§ GIVEN TEXT

When families flee, they abandon homes, land, and expensive personal property like cars, machinery, and furniture.
Sometimes, escapes are planned far enough in advance for families to make accommodations: sell the car, rent out the apartment, draw up documents passing the farm to a relative. The more common case, however, is the one we are seeing unfold in Afghanistan: A sudden deterioration sends a panic through the country and families have days—sometimes hours—to pack up and go, leaving everything behind.
What happens to all of these valuables?
In most Western countries, property records ensure that even if something is left behind, it can eventually be recovered. For example, I have a deed showing I own my home, and more importantly, the County Recorder’s office has a record of my home deed. I can hop online and pull that record up from anywhere in the world.
But the countries most refugees come from (currently, two-thirds of all global refugees hail from Syria, Venezuela, Afghanistan, South Sudan, and Myanmar) don’t have these systems in place. According to the Global Property Rights Index, a quarter of Myanmar’s population has no formal property documents. In Afghanistan and Venezuela, a quarter of the population say it's likely they’ll be forced off their land or out of their homes in the next five years—meaning that even if they have documents, they don’t believe those documents would protect them. Not to mention that women and other vulnerable groups are often less likely than men to have titles to their homes and land.
The United Nations sees the return of property as a critical part of peace building, and has set rules for restoring the possessions people leave behind once a conflict has ended. These rules, called the Pinheiro Principles, establish the state’s duty to restore taken property, and, if it's impossible to restore that property (for example, if it was destroyed in a bombing), to provide compensation.
It will likely be years before fleeing refugees can use these bits of evidence to prove where they lived and apply for compensation.
But that’s more easily said than done.
Even for those with documents, in many countries, property documents aren’t stored, centralized, or backed up. That means the property owner has the only copy, and if they’ve fled in a hurry, or misplaced their document, there’s no other record to be found.
On top of that, abandoned homes and land are often subsequently occupied by squatters from an opposing ethnic group or political party. For example, roughly 7 million Colombians—or 15 percent of the population—were internally displaced as a result of the country’s decades-long conflict between the state, right-wing paramilitary groups, and Marxist guerrilla groups. The Revolutionary Armed Forces of Colombia and other guerrilla and paramilitary groups seized valuable land from fleeing farmers, indigenous communities, and Afro-Colombian minorities, illegally acquiring an estimated 8 million hectares of land—4 percent of Colombian territory.

§ TASKS TO CARRY OUT
1. Answer these questions from the text on refugees' property above.
(a) In the Afghanistan case, how much time do families have to pack up and go?
(b) What are the United Nations rules for restoring possessions after a conflict called?
(c) Roughly how many Colombians were internally displaced by their country's conflict?
2. Using the text on refugees' property, explain in one or two sentences why, in many countries, no other record can be found when an owner misplaces a property document.
3. List all the countries that, according to the text on refugees' property, together account for two-thirds of the world's refugees.

§ DATASET EXTRACT
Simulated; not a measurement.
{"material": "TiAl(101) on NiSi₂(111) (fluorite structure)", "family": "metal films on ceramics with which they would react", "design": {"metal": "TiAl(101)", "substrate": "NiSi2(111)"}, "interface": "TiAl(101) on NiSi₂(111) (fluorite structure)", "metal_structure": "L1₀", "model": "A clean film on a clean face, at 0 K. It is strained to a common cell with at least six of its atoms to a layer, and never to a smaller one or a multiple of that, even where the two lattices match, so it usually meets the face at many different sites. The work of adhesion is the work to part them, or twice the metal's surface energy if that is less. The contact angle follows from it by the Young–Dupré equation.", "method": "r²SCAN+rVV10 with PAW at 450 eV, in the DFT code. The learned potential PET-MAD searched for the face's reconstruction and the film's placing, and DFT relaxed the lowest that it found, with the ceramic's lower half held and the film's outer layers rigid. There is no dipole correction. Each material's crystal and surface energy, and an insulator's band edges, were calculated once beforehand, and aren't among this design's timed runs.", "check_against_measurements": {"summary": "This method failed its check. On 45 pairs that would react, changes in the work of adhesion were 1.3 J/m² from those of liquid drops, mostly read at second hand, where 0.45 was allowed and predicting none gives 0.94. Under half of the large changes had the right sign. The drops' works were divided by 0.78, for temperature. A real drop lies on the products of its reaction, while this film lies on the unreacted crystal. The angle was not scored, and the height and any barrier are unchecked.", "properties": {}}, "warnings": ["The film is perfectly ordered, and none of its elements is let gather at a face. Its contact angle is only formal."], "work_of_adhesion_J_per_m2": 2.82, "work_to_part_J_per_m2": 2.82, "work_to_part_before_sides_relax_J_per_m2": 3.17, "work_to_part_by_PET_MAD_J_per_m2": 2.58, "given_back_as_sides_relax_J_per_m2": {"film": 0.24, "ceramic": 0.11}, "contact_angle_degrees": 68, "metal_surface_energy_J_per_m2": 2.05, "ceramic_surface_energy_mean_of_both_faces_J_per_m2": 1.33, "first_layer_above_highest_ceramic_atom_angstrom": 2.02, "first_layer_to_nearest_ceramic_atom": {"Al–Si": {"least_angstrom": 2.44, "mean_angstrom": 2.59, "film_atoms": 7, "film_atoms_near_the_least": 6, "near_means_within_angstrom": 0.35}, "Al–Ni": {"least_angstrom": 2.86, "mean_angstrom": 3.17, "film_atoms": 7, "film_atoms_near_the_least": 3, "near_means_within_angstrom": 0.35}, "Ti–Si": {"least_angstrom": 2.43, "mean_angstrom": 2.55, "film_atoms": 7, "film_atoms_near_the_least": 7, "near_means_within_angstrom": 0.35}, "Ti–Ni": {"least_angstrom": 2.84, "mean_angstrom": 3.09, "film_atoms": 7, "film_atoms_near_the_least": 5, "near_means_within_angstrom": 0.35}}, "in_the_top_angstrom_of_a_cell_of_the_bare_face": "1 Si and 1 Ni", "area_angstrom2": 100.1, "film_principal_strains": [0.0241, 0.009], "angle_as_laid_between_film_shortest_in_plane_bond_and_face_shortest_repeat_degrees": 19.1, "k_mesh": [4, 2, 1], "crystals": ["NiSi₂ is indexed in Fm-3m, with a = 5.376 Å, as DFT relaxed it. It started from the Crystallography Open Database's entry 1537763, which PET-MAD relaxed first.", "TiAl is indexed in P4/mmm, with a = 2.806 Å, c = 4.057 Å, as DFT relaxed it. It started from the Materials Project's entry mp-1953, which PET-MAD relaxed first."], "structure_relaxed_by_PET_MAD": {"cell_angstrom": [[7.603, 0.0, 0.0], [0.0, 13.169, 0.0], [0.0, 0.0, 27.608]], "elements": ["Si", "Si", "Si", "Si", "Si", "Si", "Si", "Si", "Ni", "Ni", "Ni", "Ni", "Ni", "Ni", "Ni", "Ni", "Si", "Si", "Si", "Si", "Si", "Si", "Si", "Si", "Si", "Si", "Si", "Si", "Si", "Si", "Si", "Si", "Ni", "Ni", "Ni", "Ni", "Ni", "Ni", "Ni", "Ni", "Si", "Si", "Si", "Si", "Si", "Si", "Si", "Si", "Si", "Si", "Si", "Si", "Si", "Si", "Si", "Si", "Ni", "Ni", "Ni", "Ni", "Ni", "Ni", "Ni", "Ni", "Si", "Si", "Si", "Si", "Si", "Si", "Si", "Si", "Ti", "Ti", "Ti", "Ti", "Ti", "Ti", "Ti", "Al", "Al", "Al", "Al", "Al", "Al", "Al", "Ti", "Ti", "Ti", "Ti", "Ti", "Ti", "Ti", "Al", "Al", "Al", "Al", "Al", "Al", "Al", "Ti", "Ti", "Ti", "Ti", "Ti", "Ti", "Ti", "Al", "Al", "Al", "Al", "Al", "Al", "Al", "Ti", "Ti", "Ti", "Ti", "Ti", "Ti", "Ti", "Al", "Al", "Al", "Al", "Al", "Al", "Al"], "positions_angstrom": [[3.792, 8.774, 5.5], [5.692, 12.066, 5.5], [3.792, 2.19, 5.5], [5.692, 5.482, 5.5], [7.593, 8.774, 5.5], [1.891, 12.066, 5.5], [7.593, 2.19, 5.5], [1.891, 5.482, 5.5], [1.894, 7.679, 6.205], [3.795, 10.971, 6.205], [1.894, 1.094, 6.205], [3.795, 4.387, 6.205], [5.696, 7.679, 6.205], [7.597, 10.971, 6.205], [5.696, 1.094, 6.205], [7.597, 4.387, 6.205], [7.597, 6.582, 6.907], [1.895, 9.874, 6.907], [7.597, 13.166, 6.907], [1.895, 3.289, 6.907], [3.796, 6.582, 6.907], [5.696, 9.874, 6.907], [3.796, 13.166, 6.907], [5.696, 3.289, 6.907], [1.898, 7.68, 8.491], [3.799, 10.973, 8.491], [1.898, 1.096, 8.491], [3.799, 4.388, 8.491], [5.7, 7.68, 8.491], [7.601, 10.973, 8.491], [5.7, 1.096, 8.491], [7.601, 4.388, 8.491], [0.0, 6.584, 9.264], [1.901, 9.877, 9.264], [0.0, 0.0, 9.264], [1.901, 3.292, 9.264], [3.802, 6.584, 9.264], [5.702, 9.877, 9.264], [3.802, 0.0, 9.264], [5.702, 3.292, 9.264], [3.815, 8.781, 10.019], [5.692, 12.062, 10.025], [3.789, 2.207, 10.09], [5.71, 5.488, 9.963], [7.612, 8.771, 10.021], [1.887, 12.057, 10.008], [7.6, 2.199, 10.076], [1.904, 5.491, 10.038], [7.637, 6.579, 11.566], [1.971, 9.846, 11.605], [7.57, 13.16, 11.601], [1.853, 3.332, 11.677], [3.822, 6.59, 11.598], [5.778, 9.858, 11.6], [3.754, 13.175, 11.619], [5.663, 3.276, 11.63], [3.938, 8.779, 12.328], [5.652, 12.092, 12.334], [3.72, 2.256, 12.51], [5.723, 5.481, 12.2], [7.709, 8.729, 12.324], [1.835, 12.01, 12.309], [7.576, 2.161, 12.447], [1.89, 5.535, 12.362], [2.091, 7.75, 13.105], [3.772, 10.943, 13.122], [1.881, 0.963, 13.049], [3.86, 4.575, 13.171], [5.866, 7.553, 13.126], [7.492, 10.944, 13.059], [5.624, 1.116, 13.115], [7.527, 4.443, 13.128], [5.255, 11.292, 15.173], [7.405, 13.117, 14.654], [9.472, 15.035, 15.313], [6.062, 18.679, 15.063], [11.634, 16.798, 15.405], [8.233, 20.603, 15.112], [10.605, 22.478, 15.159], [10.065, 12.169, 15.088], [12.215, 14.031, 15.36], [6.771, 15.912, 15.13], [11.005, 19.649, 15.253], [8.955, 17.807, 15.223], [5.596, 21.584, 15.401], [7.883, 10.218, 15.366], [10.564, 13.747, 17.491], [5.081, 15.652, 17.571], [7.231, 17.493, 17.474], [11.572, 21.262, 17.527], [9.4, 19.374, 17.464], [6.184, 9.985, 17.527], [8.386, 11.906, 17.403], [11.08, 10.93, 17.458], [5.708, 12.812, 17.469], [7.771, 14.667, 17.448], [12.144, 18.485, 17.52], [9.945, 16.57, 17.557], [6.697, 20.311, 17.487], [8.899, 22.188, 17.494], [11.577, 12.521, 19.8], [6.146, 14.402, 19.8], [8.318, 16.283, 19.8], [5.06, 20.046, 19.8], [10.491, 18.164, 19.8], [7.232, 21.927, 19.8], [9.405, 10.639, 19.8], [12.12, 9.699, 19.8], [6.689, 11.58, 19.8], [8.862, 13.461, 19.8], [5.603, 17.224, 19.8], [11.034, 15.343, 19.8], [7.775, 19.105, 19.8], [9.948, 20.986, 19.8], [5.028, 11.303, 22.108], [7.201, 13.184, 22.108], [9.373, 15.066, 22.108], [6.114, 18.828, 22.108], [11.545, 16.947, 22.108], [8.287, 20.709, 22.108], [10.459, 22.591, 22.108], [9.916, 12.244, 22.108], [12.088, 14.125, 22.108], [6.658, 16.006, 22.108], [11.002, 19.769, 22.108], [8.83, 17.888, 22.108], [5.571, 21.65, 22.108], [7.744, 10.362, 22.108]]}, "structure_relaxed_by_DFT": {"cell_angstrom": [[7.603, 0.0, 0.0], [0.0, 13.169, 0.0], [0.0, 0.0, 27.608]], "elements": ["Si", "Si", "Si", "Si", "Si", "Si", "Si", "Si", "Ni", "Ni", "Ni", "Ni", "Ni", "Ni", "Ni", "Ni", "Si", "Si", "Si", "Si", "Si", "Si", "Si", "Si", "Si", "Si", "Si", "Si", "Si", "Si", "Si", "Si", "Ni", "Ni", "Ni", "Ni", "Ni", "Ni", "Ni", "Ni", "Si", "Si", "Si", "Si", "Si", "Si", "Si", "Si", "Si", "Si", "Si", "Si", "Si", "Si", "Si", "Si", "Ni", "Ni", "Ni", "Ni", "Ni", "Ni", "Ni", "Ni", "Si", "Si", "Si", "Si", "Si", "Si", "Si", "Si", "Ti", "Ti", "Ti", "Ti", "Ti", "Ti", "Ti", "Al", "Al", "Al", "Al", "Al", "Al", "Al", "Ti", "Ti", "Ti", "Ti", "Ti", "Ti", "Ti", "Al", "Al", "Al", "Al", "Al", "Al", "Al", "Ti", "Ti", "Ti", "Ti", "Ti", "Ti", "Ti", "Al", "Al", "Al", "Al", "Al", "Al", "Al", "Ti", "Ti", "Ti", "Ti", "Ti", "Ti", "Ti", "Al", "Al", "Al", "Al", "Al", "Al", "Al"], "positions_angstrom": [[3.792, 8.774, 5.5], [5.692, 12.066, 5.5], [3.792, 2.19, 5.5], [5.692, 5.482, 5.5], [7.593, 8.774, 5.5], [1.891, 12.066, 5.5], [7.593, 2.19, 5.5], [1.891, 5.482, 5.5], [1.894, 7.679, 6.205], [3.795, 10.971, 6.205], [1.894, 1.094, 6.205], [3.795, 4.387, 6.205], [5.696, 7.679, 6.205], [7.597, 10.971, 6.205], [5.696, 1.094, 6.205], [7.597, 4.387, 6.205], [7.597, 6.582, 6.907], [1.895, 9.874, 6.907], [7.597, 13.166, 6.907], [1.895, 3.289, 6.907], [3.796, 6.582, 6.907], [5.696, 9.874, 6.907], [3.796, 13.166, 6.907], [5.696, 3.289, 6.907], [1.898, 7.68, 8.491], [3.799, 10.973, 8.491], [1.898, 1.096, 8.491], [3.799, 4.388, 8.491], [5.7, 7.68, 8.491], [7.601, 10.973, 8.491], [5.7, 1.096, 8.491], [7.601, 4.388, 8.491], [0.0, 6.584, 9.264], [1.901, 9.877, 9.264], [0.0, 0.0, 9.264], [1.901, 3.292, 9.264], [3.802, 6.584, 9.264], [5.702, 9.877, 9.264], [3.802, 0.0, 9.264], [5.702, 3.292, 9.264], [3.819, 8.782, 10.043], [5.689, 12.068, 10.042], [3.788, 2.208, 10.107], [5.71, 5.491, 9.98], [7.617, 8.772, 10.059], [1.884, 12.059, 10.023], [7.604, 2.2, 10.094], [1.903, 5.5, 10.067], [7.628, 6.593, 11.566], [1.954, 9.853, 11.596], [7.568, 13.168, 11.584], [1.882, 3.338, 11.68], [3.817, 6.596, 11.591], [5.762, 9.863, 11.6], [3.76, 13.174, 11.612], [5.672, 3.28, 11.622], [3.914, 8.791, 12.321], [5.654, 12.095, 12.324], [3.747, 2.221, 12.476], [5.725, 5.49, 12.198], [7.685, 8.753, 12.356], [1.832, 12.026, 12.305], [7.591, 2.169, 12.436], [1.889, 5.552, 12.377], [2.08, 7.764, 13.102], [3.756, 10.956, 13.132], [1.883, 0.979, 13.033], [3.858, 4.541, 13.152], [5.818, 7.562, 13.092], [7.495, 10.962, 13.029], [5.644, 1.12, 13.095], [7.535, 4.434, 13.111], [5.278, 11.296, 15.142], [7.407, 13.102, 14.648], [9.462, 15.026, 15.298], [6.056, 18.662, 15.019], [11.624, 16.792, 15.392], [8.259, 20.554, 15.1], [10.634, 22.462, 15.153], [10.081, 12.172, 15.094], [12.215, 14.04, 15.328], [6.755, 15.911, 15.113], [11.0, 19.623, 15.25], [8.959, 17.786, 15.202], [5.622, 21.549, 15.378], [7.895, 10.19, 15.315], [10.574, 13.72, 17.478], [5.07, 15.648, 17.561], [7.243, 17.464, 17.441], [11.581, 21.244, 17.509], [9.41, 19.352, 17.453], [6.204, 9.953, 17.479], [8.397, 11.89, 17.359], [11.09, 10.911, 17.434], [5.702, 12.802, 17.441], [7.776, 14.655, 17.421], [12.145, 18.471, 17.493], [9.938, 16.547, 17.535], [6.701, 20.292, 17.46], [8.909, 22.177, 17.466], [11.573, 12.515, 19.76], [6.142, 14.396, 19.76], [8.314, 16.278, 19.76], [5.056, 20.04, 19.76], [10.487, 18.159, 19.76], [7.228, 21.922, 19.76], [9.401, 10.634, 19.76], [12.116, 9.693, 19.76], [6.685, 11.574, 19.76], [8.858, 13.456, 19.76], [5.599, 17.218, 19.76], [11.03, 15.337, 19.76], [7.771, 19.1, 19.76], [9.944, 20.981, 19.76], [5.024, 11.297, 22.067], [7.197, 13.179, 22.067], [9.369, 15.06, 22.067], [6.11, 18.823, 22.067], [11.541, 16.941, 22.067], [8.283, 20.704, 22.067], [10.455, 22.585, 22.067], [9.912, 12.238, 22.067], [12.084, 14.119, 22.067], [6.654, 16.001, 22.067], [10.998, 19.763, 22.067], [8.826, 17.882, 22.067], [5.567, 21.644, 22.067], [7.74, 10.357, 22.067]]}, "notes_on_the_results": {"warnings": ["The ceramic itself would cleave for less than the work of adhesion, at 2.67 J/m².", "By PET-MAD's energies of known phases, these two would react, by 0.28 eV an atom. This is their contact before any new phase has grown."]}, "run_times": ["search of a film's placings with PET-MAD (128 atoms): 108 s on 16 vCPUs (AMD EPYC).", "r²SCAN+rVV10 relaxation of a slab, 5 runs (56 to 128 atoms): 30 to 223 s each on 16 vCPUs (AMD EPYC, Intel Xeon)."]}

§ SET OF ANSWERS
1.
(a) Days, sometimes hours.
(b) The Pinheiro Principles.
(c) Roughly 7 million.

2. Property documents in those countries aren't stored, centralized, or backed up, so the owner holds the only copy.

3. Syria, Venezuela, Afghanistan, South Sudan, and Myanmar.